We now have the dataset saved in a proper data structure. Let’s start with creating a scatter plot.
Scatter plot is a relational plot which is commonly used to visualize the values of two numerical variables. We can observe if there is a correlation between them.
Seaborn:
sns.relplot(data=titanic, x="Age", y="Fare", hue="Survived",
kind='scatter', aspect=1.4)
The relplot function of Seaborn creates different kinds of relational plots such as scatter plot or line plot. The type of plot is specified with the kind parameter. We pass the columns to be plotted on x axis and y axis to x and y parameters, respectively. The hue parameter separates the data points based on the categories in the given column by using different colors for each category.
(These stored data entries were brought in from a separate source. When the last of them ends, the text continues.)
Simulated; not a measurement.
{"formula": "Ba3SnP3", "space_group": "P2_1/c", "property": "orbital make-up of the electronic states", "method": {"name": "r²SCAN+rVV10, with Löwdin's projections of the states", "program": "our DFT code", "known_error": "In our tests on 61 crystals, our DFT code and VASP agreed within 0.05 eV on a centre and 1 point on a share nine times in ten, but another choice of orbitals often changes a share by 10 to 60% of itself, and typically moves a centre by 0.1 eV, or by 0.3 for an early metal's d and 0.7 for a metal's p."}, "notes": ["Our DFT code projects the states on free atoms' orbitals, made orthogonal by Löwdin's method, and our own script averages over energy, so counts and shares are approximate.", "A shell's centre is the mean energy of the middle 80% of its filled states, over all its element's atoms, and its marks are the means around their 10% and 90% points. Its count includes its share of the bonds, so a formally empty shell has one too.", "Energies are from the valence-band top, and states are counted down to −17 eV. A shell may have gaps between its marks, so its centre is a mean and needn't be a level. Weight in a distant band can pull a mark far out, and the centre too.", "The shares of the highest filled and the lowest empty state are means over any states that are degenerate with them. Those within 0.3 eV can differ, since a flatter band nearby can outweigh that state.", "The rest of the states lies in shells that aren't named, such as most elements' outer s, or in no orbital, as between the atoms. Most metals' empty p shells aren't projected on, so their neighbours' counts and shares take in part of that weight.", "The empty d shell of Ba is projected on for the shares, and not for the counts.", "The d shell of Ba is wide enough to take in part of the neighbours' states, so its weight in the filled states can be too high.", "These states are calculated without spin–orbit coupling, which would split Ba 5p and Sn 5p."], "caution": "The crystal's structure or ground state is in some doubt; see the notes after the results.", "values": {"filled_shells": {"Ba 5p": {"electrons_per_atom": 6.0, "centre_eV": -13.53, "lower_mark_eV": -13.9, "upper_mark_eV": -12.9}, "Sn 5s": {"electrons_per_atom": 1.3, "centre_eV": -8.17, "lower_mark_eV": -11.0, "upper_mark_eV": -4.7}, "Sn 5p": {"electrons_per_atom": 2.5, "centre_eV": null, "lower_mark_eV": null, "upper_mark_eV": -1.7}, "P 3p": {"electrons_per_atom": 4.6, "centre_eV": -1.78, "lower_mark_eV": -4.1, "upper_mark_eV": -0.7}}, "shares_within_0.3_eV_of_the_valence_band_top_percent": {"P 3p": 69, "Sn 5p": 10, "Ba 5d": 10, "Sn 5s": 3, "the rest": 7}, "shares_within_0.3_eV_of_the_conduction_band_bottom_percent": {"Ba 5d": 60, "P 3p": 15, "Sn 5s": 14, "Sn 5p": 3, "the rest": 9}, "shares_of_the_highest_filled_state_percent": {"P 3p": 75, "Sn 5p": 9, "Ba 5d": 6, "Sn 5s": 4, "the rest": 6}, "shares_of_the_lowest_empty_state_percent": {"Ba 5d": 59, "Sn 5s": 19, "P 3p": 11, "Sn 5p": 4, "the rest": 8}}, "structure": {"cell": {"a": 8.819, "b": 12.697, "c": 8.625, "beta": 114.23}, "sites": [["Ba", "4e", 0.0001, 0.1648, 0.0088], ["Ba", "4e", 0.2321, 0.5696, 0.2016], ["Ba", "4e", 0.4396, 0.2053, 0.821], ["Sn", "4e", 0.3354, 0.5062, 0.8616], ["P", "4e", 0.1664, 0.1322, 0.433], ["P", "4e", 0.2574, 0.6972, 0.8749], ["P", "4e", 0.3407, 0.0314, 0.0806]], "relaxed_in": "r²SCAN+rVV10", "starting_structure": "a calculated one from the Materials Project"}, "ground_state": {"method": "r²SCAN+rVV10", "program": "our DFT code", "energy_above_hull_meV_per_atom": 0, "magnetic_order": "none"}, "notes_on_the_results": {"notes": ["Part of Sn 5p lies far down, among the s bands, which pull its lower mark down to −9.9 eV, and can pull its centre too, which comes out at −4.46 eV, so neither is given as a value.", "The highest energy at which Ba 5p holds most of the states is −13.16 eV, and the next band begins 2.00 eV above that.", "The remaining notes are on the crystal's structure and ground state.", "At its size, the gap in r²SCAN+rVV10 is typically 20 to 40% too narrow, by our tests, and can be under half the real one."]}, "run_times": {"this_property": ["Our DFT code, r²SCAN+rVV10 single point with density of states, 2 runs (28 atoms, 36 k-points, 245-point k-mesh for the density of states): 1.9 to 2.0 min each on 16 vCPUs (AMD EPYC).", "Of these, the runs added for the analysis of the shells (methods run: r²SCAN+rVV10) used 32 vCPU-minutes.", "Of these, the runs added for the analysis of the band edges (methods run: r²SCAN+rVV10) used 30 vCPU-minutes.", "A calculation may also rest on runs that weren't added for it."]}}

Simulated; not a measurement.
{"material": "amorphous Al₈₄La₈Si₈ oxide", "nominal_atomic_percent": {"Al": 33.07, "La": 3.15, "O": 60.63, "Si": 3.15}, "how_its_cells_were_made": "The learned potential PET-MAD-S 1.6 cooled 6 melts of about 100 atoms (starting temperature 3100 to 3700 K) at 68 to 82 K/ps, with its pressure corrected to DFT's, to 45% of their starting temperature, and then to 300 K in a few ps. VASP, in r²SCAN+rVV10 without spin, then relaxed each glass's atoms and volume at 0 K. Springs kept the hot anions from pairing. So fast a quench leaves more disorder than a real glass has, and the composition may really crystallise or unmix.", "cells": 6, "density": {"method": "The volume that VASP's r²SCAN+rVV10 gave after the learned potential's quench.", "known_error": "It was 4% from the measured density (root mean square) in 45 oxide glasses and dense films.", "g_per_cm3": 3.47}, "thermal_conductivity": {"method": "Calculated by the harmonic theory of Allen and Feldman, in r²SCAN+rVV10 without spin, by our plane-wave PAW DFT code. That relaxed each cell's atoms again at its volume, to 0.003 eV/Å, and found its force constants by perturbation theory, at 500 eV and Γ. They were interpolated to 4×4×4 wavevectors, with the long-ranged forces of the Born charges. A mode's diffusivity sums its couplings to the others by the heat flux, and we gave that sum's delta function a Gaussian's standard deviation of 1.5 meV, which is four spacings of the lower half of the modes. The modes have Bose–Einstein statistics, and the structure is frozen at every temperature. Anharmonicity, the long free paths of sound waves, any electrons' heat and a film's interfaces are left out.", "known_error": "It usually reads low, and it failed its check on films. For about 55 bulk oxide glasses at room temperature, it gave a median 0.8 of the measured value, and 0.65 to 1.1 for eight in ten. About a quarter of those were measured as diffusivities, which we multiplied by our own heat capacities. For 19 oxide and nitride films the median was 0.8 too, but that range was 0.5 to 1.6, and it predicted the changes between one laboratory's films no better than assuming none. In–Zn and In–Ga–Zn oxides read 0.45 to 0.75, and no oxide of Hf or Zr could be checked. Other temperatures are nearly unchecked, and the cold values can be much lower still, as Si₃N₄'s was at 100 K.", "numerical_tests": "In tests on three to fourteen oxide cells each, other k-points, a higher cutoff or HSE06 moved the value at 300 K by under 2%. Twice the atoms moved Al₂O₃'s by 2%, and SiO₂'s by −1 ± 8%. VASP's force constants, with our own sum, agreed within 3% in two cells.", "at_300_k_w_per_m_k": 1.26, "its_standard_error_over_the_cells": 0.04, "by_cell_at_300_k_w_per_m_k": {"1": 1.36, "2": 1.23, "3": 1.37, "4": 1.17, "5": 1.17, "6": 1.23}, "thermal_diffusivity_at_300_k_mm2_per_s": 0.533, "by_temperature_w_per_m_k": {"100 K": 0.487, "150 K": 0.766, "200 K": 0.98, "250 K": 1.14, "300 K": 1.26, "400 K": 1.41, "500 K": 1.49, "600 K": 1.55}}, "minimum_thermal_conductivity": {"method": "Cahill and Pohl's formula, for comparison, with the speeds of sound from Voigt's averages of VASP's r²SCAN+rVV10 elastic constants. For those a learned potential proposed how the ions follow a strain.", "known_error": "For about 75 oxides and nitrides, the value at 300 K was a median 1.0 times the measured one, and 0.7 to 1.6 for eight in ten. Such cells' Young's moduli average about a fifth under the measured ones, so the speeds are probably a tenth low.", "longitudinal_and_transverse_speeds_km_per_s": [7.22, 3.98], "at_300_k_w_per_m_k": 1.3, "at_high_temperature_w_per_m_k": 1.7}, "thermodynamics": {"method": "Our harmonic sums over the same r²SCAN+rVV10 modes of our DFT code, at constant volume.", "known_error": "They weren't checked against measurements. They leave out anharmonicity, expansion, the glass transition and the configurational entropy.", "heat_capacity_j_per_g_k": {"100 K": 0.211, "150 K": 0.358, "200 K": 0.487, "250 K": 0.594, "300 K": 0.679, "400 K": 0.797, "500 K": 0.869, "600 K": 0.915}, "vibrational_entropy_at_300_k_j_per_k_and_mole_of_atoms": 14.1, "zero_point_energy_mev_per_atom": 89.5}, "vibrations": {"method": "Our sums over the same harmonic r²SCAN+rVV10 modes and Allen–Feldman diffusivities of our DFT code, with the cells pooled. A participation ratio is 1 where all atoms share a mode's energy equally.", "known_error": "They weren't checked against measurements. In four cells of various glasses, VASP's wavenumbers agreed within about 5 cm⁻¹ (root mean square). So small a cell describes the lowest band poorly, and overstates a localised mode's participation ratio.", "columns": ["per cent of the modes", "their mean diffusivity in mm²/s", "per cent of the conductivity at 300 K", "their mean participation ratio at Γ", "per cent of the infrared intensity at Γ, by the Born charges of every cell"], "by_wavenumber_per_cm": {"0 to 100": [3.7, 0.874, 9.3, 0.13, 0.7], "100 to 200": [11.4, 0.662, 20.8, 0.42, 2.4], "200 to 300": [14.4, 0.613, 22.5, 0.5, 4.9], "300 to 400": [14.2, 0.579, 18.9, 0.49, 9.6], "400 to 500": [12.0, 0.504, 12.0, 0.47, 10.2], "500 to 600": [11.1, 0.386, 7.2, 0.42, 14.1], "600 to 700": [10.2, 0.325, 4.5, 0.36, 18.5], "700 to 800": [9.2, 0.257, 2.6, 0.29, 17.9], "800 to 900": [7.3, 0.244, 1.5, 0.2, 11.5], "900 to 1000": [4.4, 0.191, 0.6, 0.11, 5.5], "1000 to 1100": [1.7, 0.111, 0.1, 0.04, 3.5], "1100 to 1200": [0.4, 0.091, 0.0, 0.03, 1.2]}}, "dielectric_response": {"method": "Perturbation theory in r²SCAN+rVV10 by our DFT code, on a shifted 2×2×2 mesh, with the ions' part from the harmonic modes at Γ. One soft mode can dominate that part in a cell, so these are medians over every cell.", "known_error": "These weren't themselves checked against measurements. In 356 oxide cells both constants were a median 2% above those of a method in VASP, whose static constant erred by about 25% against measured oxides. That one was 1.6 to 1.8 times too high for five of nine films with much La or Zr, and only 0.4 to 0.6 of the four highest measured constants, those of Nb₂O₅, SrTa₂O₆, LaLuO₃ and a bismuth borate.", "electronic_dielectric_constant": 2.89, "static_dielectric_constant": 9.56, "mean_born_charges_e": {"Al": 2.75, "La": 3.91, "O": -1.87, "Si": 3.12}}, "run_times": ["r²SCAN+rVV10 relaxation, perturbation theory with a field and Allen–Feldman sums in our DFT code, 6 runs (99 to 102 atoms): 340 to 407 s each on 16 vCPUs (AMD EPYC)."]}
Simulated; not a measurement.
{"formula": "Rb2B2P2O9", "space_group": "P-1", "property": "relaxed structure and formation energy", "method": {"name": "r²SCAN", "program": "dft", "known_error": "On oxides and halides in our tests, it missed measured formation enthalpies by 0.07 eV per atom and volumes by 1% on average. Its competing phases and elements may have used any of our builds. Put on one zero, their energies agreed within 0.13 meV per atom in nine of ten, but about one magnetic run in fifty ended in another state."}, "notes": ["A learned potential took the relaxation's first steps, and DFT finished it. No distortion of lower symmetry was looked for, except any that an order of spins or orbitals brings, so the crystal may be unstable against one.", "The hull is built from a list of measured and predicted phases of these elements, in the same method. Most of those were relaxed by a learned potential and then loosely by DFT, which in a few left the potential's cell as it was.", "A label such as O1 counts that element's sites, in the structure's order.", "Our list of phases has no other structure of this formula, so none was compared.", "The gap in r²SCAN is typically 20 to 30% too narrow, by our tests."], "structure": {"cell": {"a": 4.49, "b": 6.31, "c": 7.71, "alpha": 94.3, "beta": 106.47, "gamma": 108.59}, "sites": [["Rb", "2i", 0.2251, 0.7901, 0.6513], ["B", "2i", 0.1535, 0.22, 0.9769], ["P", "2i", 0.3728, 0.6463, 0.2036], ["O", "1a", 0, 0, 0], ["O", "2i", 0.0513, 0.7043, 0.1755], ["O", "2i", 0.259, 0.3821, 0.1549], ["O", "2i", 0.4123, 0.272, 0.6006], ["O", "2i", 0.4688, 0.2405, 0.9364]], "relaxed_in": "r²SCAN", "before_relaxation": {"source": "a guess, made by putting other elements into another crystal's structure, and relaxing or resizing it with learned potentials", "space_group": "P-1", "cell": {"a": 4.51, "b": 6.37, "c": 7.693, "alpha": 94.8, "beta": 106.81, "gamma": 109.13}, "sites": [["Rb", "2i", 0.248, 0.7919, 0.6522], ["B", "2i", 0.1415, 0.2185, 0.9734], ["P", "2i", 0.379, 0.647, 0.205], ["O", "1a", 0, 0, 0], ["O", "2i", 0.0758, 0.7222, 0.1841], ["O", "2i", 0.2356, 0.383, 0.1499], ["O", "2i", 0.3967, 0.2769, 0.5986], ["O", "2i", 0.4606, 0.2478, 0.9363]]}}, "values": {"formation_energy_eV_per_atom": -2.504, "energy_above_hull_meV_per_atom": 0, "cohesive_energy_eV_per_atom": 5.59, "band_gap_eV": 6.45, "gap_is_direct": false, "least_direct_gap_eV": 6.63, "density_g_per_cm3": 3.39, "volume_Å3_per_atom": 13.02, "magnetic_order": "none", "dimensions_of_bonding": 3, "is_polar": false, "nearest_neighbours_Å": {"B–O": 1.39, "P–O": 1.49, "Rb–O": 2.85}, "neighbours": {"Rb": "13 O at 2.85 to 3.65 Å [2 more O at 3.94 to 4.04 Å]", "B": "4 O at 1.39 to 1.51 Å", "P": "4 O (1 at 1.49, 1 at 1.55 and 2 at 1.56 Å)", "O1": "2 B at 1.39 Å (180° apart)", "O2": "1 B at 1.49 Å, 1 P at 1.56 Å (B–O–P 133°) and 3 Rb (2 at 3.49 and 1 at 3.58 Å)", "O3 and O5": "1 B at 1.50 to 1.51 Å, 1 P at 1.55 to 1.56 Å (B–O–P 133 to 134°) and 2 Rb at 2.94 to 3.13 Å", "O4": "1 P at 1.49 Å and 3 Rb (1 at 2.85, 1 at 2.94 and 1 at 2.97 Å)"}, "shortest_distances_of_other_pairs_Å": {"Rb–P": 3.37, "Rb–B": 3.41, "Rb–Rb": 3.78}, "lowest_mixture_of_other_formulas": [{"formula": "RbPO3", "space_group": "P2_1/c", "share_of_atoms": 0.528, "formation_energy_eV_per_atom": -2.446, "structure_is_from": "the Materials Project"}, {"formula": "Rb5B19O31", "space_group": "C2/c", "share_of_atoms": 0.306, "formation_energy_eV_per_atom": -2.592, "structure_is_from": "the Materials Project"}, {"formula": "BPO4", "space_group": "I-4", "share_of_atoms": 0.167, "formation_energy_eV_per_atom": -2.48, "structure_is_from": "the Materials Project"}], "energy_above_that_mixture_meV_per_atom": -8}, "notes_on_the_results": {"notes": ["Through its 4 O, B shares corners with 1 B (B–O–B 180°) and 3 P. Through its 4 O, P shares corners with 3 B. That count leaves out Rb.", "The formation energy is relative to bcc Rb, α-rhombohedral B, black P (measured enthalpies usually start from red P or else from white P, which lies higher) and O₂ molecules.", "No moments survive from a start with parallel spins.", "The band gap is indirect, from the zone-boundary point k = (0.5, −0.5, 0) to Γ. The least direct gap lies at Γ. Here k is in the reciprocal axes of the conventional cell."]}, "run_times": {"relaxation_and_ground_state": ["The learned potential PET-MAD, first guess at the structure, which DFT may not use (15 atoms): 12 s on 4 vCPUs (AMD EPYC).", "r²SCAN single point, 2 runs (15 atoms): 13 s (224 k-points) and 15 s (60 k-points, spin-polarised) on 16 vCPUs (Intel Xeon).", "r²SCAN relaxation (15 atoms, 60 k-points, 7 steps): 12 s on 16 vCPUs (Intel Xeon).", "r²SCAN single point with band energies, 2 runs (15 atoms, 60 k-points): 6 s (bands at 38 k-points) and 11 s (bands at 215 k-points) on 16 vCPUs (Intel Xeon).", "Together these used 16 vCPU-minutes."]}}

Finally, the aspect parameter adjusts the width-height ratio of the figure.
Ggplot2:
> ggplot(data = titanic) +
+ geom_point(mapping = aes(x = Age, y = Fare, color =
Survived))
The first step is the ggplot function that creates an empty graph. The data is passed to the ggplot function. The second step adds a new layer on the graph based on the given mappings and plot type. The geom_point function creates a scatter plot. The columns to be plotted are specified in the aes method. The color column is same as the hue parameter in Seaborn library.
We do not observe a distinctive relationship between age and fare which is kind of expected.
We use the color parameter to separate data points based on the survived column. It seems like the passengers who pay more have higher chance to survive.